• Your goal
Under this line are the records; write out word for word the part that begins at the line containing "polar Pca2₁ phase of Hf0.5Zr0.5O2" and ends at the line containing "Ca-Ti co-doped wurtzite", and no more.

• Records shown
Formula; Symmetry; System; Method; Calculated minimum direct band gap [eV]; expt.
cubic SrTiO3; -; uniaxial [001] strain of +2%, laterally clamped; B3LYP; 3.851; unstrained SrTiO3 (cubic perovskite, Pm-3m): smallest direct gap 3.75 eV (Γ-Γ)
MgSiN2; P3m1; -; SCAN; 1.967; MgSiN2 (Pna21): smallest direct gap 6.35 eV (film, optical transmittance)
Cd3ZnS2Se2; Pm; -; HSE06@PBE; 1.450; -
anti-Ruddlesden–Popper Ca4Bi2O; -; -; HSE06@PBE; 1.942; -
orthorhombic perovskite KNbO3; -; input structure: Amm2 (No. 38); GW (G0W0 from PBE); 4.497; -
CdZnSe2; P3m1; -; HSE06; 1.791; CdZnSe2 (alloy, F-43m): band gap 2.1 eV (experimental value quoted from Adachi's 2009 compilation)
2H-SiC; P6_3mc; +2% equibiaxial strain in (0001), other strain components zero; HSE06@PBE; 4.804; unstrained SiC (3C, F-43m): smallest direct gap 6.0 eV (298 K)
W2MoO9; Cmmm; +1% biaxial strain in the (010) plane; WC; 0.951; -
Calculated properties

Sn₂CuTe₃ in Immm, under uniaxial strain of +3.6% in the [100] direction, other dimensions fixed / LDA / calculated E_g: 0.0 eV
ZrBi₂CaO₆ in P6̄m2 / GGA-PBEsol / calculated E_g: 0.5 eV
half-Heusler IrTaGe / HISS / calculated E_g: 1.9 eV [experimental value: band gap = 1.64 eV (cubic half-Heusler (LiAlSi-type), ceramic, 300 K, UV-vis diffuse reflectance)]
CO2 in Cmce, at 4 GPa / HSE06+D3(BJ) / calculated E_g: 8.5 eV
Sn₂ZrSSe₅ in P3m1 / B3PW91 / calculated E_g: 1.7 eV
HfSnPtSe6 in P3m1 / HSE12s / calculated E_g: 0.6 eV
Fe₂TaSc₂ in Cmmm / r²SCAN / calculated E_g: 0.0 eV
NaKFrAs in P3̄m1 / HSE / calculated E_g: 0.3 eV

--

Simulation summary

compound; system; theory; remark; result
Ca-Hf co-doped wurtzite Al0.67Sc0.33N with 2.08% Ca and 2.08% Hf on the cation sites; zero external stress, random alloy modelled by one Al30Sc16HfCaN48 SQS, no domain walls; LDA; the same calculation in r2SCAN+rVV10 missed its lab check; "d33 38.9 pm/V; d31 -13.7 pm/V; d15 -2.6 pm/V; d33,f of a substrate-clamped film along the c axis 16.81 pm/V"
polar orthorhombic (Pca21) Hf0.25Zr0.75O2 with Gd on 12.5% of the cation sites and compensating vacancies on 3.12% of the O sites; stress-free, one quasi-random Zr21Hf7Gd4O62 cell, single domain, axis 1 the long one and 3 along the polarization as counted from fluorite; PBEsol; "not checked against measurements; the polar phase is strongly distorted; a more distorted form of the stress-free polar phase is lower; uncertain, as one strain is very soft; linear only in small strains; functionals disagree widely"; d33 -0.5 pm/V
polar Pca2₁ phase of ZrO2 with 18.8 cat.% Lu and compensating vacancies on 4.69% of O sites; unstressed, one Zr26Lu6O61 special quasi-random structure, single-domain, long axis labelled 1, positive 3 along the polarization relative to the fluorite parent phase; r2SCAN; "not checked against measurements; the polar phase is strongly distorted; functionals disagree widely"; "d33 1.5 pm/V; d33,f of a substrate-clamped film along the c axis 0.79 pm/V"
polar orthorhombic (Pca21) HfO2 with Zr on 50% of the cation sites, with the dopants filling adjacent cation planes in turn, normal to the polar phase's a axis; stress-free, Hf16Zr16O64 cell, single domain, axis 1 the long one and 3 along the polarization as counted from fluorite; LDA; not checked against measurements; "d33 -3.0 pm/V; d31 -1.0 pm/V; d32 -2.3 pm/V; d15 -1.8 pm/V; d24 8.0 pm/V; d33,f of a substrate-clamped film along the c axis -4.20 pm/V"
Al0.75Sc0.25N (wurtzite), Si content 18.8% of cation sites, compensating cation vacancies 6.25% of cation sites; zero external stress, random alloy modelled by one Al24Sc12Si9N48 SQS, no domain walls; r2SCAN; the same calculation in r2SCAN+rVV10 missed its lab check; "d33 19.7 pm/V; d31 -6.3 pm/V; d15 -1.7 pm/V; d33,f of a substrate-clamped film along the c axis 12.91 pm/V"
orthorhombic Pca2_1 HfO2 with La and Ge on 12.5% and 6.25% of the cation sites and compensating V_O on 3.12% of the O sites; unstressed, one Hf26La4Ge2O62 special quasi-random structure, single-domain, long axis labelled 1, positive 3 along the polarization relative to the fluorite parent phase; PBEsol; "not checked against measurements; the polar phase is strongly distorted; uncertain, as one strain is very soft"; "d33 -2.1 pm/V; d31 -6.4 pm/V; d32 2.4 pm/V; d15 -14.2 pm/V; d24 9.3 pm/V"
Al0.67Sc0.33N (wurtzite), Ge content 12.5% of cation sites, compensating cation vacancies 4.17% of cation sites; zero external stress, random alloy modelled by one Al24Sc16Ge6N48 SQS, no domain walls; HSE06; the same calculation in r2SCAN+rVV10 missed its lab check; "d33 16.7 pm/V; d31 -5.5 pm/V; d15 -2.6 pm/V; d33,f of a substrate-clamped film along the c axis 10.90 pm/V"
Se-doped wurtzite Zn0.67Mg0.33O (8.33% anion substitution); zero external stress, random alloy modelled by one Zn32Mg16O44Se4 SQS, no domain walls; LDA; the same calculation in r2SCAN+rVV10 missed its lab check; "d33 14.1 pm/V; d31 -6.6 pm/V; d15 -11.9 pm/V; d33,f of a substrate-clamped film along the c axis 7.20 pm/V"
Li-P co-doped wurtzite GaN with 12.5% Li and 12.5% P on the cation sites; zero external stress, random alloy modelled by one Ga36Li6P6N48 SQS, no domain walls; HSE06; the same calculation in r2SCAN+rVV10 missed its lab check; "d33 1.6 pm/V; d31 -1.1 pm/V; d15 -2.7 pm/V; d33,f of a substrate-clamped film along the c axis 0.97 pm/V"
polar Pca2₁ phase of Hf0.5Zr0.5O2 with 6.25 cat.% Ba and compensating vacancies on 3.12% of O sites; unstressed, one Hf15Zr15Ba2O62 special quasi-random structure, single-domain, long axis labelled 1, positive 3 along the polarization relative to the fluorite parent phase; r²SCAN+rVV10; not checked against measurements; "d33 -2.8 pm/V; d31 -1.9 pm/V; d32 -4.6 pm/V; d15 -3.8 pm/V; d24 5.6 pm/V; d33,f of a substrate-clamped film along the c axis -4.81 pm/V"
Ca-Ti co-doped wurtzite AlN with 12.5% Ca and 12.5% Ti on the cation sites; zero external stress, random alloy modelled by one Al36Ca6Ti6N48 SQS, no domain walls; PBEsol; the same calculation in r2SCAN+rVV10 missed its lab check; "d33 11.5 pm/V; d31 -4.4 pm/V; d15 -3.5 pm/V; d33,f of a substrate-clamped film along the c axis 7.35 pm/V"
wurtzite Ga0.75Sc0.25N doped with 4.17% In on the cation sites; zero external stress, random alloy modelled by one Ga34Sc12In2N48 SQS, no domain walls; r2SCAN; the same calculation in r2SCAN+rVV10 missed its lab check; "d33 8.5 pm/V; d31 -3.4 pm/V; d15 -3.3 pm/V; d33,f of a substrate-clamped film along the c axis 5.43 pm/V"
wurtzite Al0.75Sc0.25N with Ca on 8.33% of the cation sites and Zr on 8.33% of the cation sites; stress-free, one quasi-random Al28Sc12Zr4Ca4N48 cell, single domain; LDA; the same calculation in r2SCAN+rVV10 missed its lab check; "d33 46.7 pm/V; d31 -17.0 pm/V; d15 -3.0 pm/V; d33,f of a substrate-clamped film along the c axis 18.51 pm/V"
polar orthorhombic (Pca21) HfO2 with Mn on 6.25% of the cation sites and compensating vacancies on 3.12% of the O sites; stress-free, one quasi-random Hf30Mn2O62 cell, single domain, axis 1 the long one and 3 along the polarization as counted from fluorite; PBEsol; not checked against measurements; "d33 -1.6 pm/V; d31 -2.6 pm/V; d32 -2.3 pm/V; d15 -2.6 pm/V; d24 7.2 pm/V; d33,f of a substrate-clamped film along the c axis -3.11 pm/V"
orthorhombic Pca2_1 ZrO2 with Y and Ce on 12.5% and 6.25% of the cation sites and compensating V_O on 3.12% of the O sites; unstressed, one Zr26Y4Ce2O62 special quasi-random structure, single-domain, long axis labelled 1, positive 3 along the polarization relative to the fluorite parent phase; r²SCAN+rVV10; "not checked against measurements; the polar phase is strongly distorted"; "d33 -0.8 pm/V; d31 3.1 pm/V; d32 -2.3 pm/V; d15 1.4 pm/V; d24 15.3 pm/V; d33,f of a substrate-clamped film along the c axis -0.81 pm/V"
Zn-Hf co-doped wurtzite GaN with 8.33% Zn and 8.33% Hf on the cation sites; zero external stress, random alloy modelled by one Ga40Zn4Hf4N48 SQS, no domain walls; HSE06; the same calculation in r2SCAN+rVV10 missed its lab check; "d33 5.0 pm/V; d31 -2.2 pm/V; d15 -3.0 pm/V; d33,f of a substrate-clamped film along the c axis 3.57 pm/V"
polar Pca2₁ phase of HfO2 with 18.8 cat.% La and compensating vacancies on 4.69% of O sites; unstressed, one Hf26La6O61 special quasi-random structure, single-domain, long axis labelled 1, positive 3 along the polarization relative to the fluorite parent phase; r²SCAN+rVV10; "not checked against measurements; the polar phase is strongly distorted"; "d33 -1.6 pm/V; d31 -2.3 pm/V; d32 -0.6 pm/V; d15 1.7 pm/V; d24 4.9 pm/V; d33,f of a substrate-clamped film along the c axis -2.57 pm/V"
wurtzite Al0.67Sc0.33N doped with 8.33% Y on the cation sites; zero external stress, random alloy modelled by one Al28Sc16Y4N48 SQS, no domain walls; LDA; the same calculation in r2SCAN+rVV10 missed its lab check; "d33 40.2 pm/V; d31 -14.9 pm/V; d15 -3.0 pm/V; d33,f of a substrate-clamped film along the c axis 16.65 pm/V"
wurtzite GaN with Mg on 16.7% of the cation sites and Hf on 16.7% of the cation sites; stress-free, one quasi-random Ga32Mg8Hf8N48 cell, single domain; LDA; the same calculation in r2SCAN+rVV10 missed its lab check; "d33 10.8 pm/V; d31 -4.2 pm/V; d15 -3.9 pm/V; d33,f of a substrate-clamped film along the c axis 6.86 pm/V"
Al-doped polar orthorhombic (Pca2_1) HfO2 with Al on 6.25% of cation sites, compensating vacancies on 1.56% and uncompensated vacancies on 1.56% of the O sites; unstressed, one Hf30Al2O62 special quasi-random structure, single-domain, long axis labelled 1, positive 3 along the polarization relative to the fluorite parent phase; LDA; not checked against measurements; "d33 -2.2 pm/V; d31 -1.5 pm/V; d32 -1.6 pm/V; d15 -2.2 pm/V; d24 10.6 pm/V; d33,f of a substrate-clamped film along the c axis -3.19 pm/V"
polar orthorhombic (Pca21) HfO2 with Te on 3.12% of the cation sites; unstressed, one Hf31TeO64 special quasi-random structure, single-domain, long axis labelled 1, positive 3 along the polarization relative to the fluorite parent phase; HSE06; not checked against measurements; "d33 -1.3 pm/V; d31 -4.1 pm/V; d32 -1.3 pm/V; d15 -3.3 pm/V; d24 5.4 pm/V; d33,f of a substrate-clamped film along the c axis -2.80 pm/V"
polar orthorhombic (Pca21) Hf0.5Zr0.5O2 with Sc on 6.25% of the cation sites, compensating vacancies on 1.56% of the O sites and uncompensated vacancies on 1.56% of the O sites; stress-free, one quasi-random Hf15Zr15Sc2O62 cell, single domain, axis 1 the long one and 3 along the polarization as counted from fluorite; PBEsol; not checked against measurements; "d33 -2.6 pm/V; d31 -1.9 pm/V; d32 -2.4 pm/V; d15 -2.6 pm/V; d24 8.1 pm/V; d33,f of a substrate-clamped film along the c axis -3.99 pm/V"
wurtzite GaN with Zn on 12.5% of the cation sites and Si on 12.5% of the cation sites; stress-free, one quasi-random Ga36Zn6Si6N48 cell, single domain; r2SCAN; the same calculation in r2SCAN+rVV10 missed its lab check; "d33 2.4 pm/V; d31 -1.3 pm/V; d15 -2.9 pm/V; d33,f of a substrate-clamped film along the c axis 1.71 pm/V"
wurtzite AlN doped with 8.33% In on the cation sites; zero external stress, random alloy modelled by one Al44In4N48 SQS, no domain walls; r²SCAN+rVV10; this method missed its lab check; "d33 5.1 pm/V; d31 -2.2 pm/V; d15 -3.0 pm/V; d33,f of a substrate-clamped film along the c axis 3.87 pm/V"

* * *

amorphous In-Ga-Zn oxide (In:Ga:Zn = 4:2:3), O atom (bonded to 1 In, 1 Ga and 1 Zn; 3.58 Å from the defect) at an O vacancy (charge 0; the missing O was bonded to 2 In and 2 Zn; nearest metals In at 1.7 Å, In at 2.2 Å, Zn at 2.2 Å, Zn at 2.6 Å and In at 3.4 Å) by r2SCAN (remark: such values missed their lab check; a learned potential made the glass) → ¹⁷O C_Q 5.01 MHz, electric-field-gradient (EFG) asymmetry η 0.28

• Task result
polar Pca2₁ phase of Hf0.5Zr0.5O2 with 6.25 cat.% Ba and compensating vacancies on 3.12% of O sites; unstressed, one Hf15Zr15Ba2O62 special quasi-random structure, single-domain, long axis labelled 1, positive 3 along the polarization relative to the fluorite parent phase; r²SCAN+rVV10; not checked against measurements; "d33 -2.8 pm/V; d31 -1.9 pm/V; d32 -4.6 pm/V; d15 -3.8 pm/V; d24 5.6 pm/V; d33,f of a substrate-clamped film along the c axis -4.81 pm/V"
Ca-Ti co-doped wurtzite AlN with 12.5% Ca and 12.5% Ti on the cation sites; zero external stress, random alloy modelled by one Al36Ca6Ti6N48 SQS, no domain walls; PBEsol; the same calculation in r2SCAN+rVV10 missed its lab check; "d33 11.5 pm/V; d31 -4.4 pm/V; d15 -3.5 pm/V; d33,f of a substrate-clamped film along the c axis 7.35 pm/V"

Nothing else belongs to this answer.